STUDY OF PHASE EQUILIBRIA AND DIFFUSION IN SEVERAL BINARY AND MULTINARY ALLOY SYSTEMS

Abstract

This study leveraged the high-throughput experiments and high-throughput calculations to study the thermodynamic and kinetic behaviors, and mechanical properties of different alloy systems. CALculation of PHAse Diagrams (CALPHAD) and machine learning (ML) are two computational approaches to predict the phase equilibria of alloys and were adopted to study the phase formation of 2436 high-entropy alloys (HEAs). HEAs were found to form 100% BCC at VEC < 6.87 and form essentially 100% FCC at VEC > 9.16 experimentally, this is consistent with the CALPHAD calculations (VEC = valence electron concentration).

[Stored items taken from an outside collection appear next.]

Computed values

Valence-band holes in Ba₂LiN₄Re (P2₁/m) was studied in r²SCAN + spin-orbit coupling, where its Seebeck coefficient at 600 K (doping 1e+18 per cm³) equals 778 μV/K, its Seebeck coefficient at 600 K (doping 1e+19 per cm³) equals 579 μV/K, its Seebeck coefficient at 600 K (doping 1e+20 per cm³) equals 381 μV/K and its Seebeck coefficient at 600 K (doping 1e+21 per cm³) equals 182 μV/K. Within r²SCAN+U, MnIn2TiO6 (R3) (at 300 K) is found to have a lattice thermal conductivity of 7.4 W/(m K), an isotopically pure lattice thermal conductivity of 7.4 W/(m K), a lattice thermal conductivity in 100 nm grains of 4.3 W/(m K), a lattice thermal diffusivity of 2.7 mm²/s, an isochoric heat capacity of 2.76 MJ/(m³ K) and a heat capacity weighted anharmonic linewidth percent of frequency of 2.3. Within r²SCAN+rVV10, Ag₂MgSe₄Si (I-42m) (at 300 K) is found to have a lattice thermal conductivity of 0.67 W/(m K), an isotopically pure lattice thermal conductivity of 0.68 W/(m K), a lattice thermal conductivity in 100 nm grains of 0.60 W/(m K), a lattice thermal diffusivity of 0.43 mm²/s, an isochoric heat capacity of 1.55 MJ/(m³ K) and a heat capacity weighted anharmonic linewidth percent of frequency of 7.8. Within r²SCAN+rVV10, TaTe4 (P4/ncc) (at 300 K) is found to have a median speed (heat carriers along the worst direction) of 1.3 km/s and a median lifetime (heat carriers along the worst direction) of 30 ps.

Formula & Space group & Theory & Enthalpy of mixing ΔH$_{mix}$ from the Pm$\bar{3}$m end members Fe$_{3}$Ga and Fe$_{3}$Al [meV per atom] & Hill-averaged Poisson ratio & Speed of sound (longitudinal, polycrystalline) [km/s] & Polycrystalline transverse sound velocity [km/s] & θ$_{D}$ from elastic constants [K] \\
\hline
Fe$_{9}$Al$_{2}$Ga & P$\bar{3}$m1, No. 164 & DFT (PBEsol) & 1.218 & 0.353 & 5.946 & 2.837 & 418.8 \\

Calculated properties

- cobalt zinc indium oxide Co2Zn2In2O7 (space group P63/mmc, hexagonal): PBE+U a 3.444 Å, cell parameter along the c axis 33.29 Å
- yttrium indium gallium nitride YIn2GaN4 (space group I4/mmm, tetragonal): PBE a 4.790 Å, cell parameter along the c axis 8.934 Å, mass density 7.199 g/cc, average distance from each atom to its closest neighbor 2.181 Å
- AgAlTe2 (silver aluminum telluride) (space group P-3m1, trigonal), -1.5% (0001) biaxial strain: PBE a 4.009 Å, cell parameter along the c axis 7.178 Å, mass density 6.483 g/cc, average distance from each atom to its closest neighbor 2.881 Å, minimum distance from Al to its nearest neighbors 2.831 Å, longest Al bond length in the first coordination shell 2.831 Å
- ordered Ta0.5Nb0.5WS2Se2 (space group P-6m2, hexagonal), -0.8% (0001) biaxial strain: PBE+D3(BJ) a 3.264 Å, cell parameter along the c axis 24.68 Å, mass density 7.916 g/cc, average distance from each atom to its closest neighbor 2.495 Å, minimum distance from Se to its nearest neighbors 2.531 Å, longest Se bond length in the first coordination shell 2.532 Å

ML trained models can reach more than 90% accuracy in predicting BCC/B2, BCC/B2 + FCC, and FCC phases. An autonomous materials search engine (AMASE) method was developed by collaborators to map the phase diagram of the thin-film Sn-Bi system in a closed-loop method, which speeds up the phase diagram mapping and thermodynamic assessment processes over the traditional grid mapping. In the NSF sponsored project, the diffusion-multiple approach was employed to map the phase diagrams of the ternary subsystems of the Cr-Fe-Ni-Nb system. Wavelength-dispersive spectroscopy (WDS) mapping was adopted to measure the compositions in the triple-junction areas of diffusion multiples, leading to improve the efficiency of constructing phase diagrams in comparison with the previous practice of using electron probe microanalysis (EPMA) line scans. The WDS mapping method was demonstrated in the experimentally determined ternary phase diagram of Fe-Nb-Ni at 1100 °C. The measured tie-line data was then provided to collaborators to obtain more accurate predictions of the phase stability of topologically close-packed (TCP) phases for future improvement of the Ni-based thermodynamic databases. Besides thermodynamic calculations, mobility assessments of 25 binary systems with single-phase BCC or FCC structure were performed using the 1-parameter Z-Z-Z binary diffusion model. The data will be useful input to robust diffusion coefficient (mobility) databases. Hardness testing was performed to study the solid solution hardening effects on eight Mg-X (X = Al, Ca, Ce, Gd, Li, Sn, Y, Zn) binary systems using liquid-solid diffusion couples and on three binary systems (Mo-Nb, Mo-Ta, and Nb-Ta) of refractory elements using novel macro-gradient samples made by electron beam welding of stacked wedge-samples.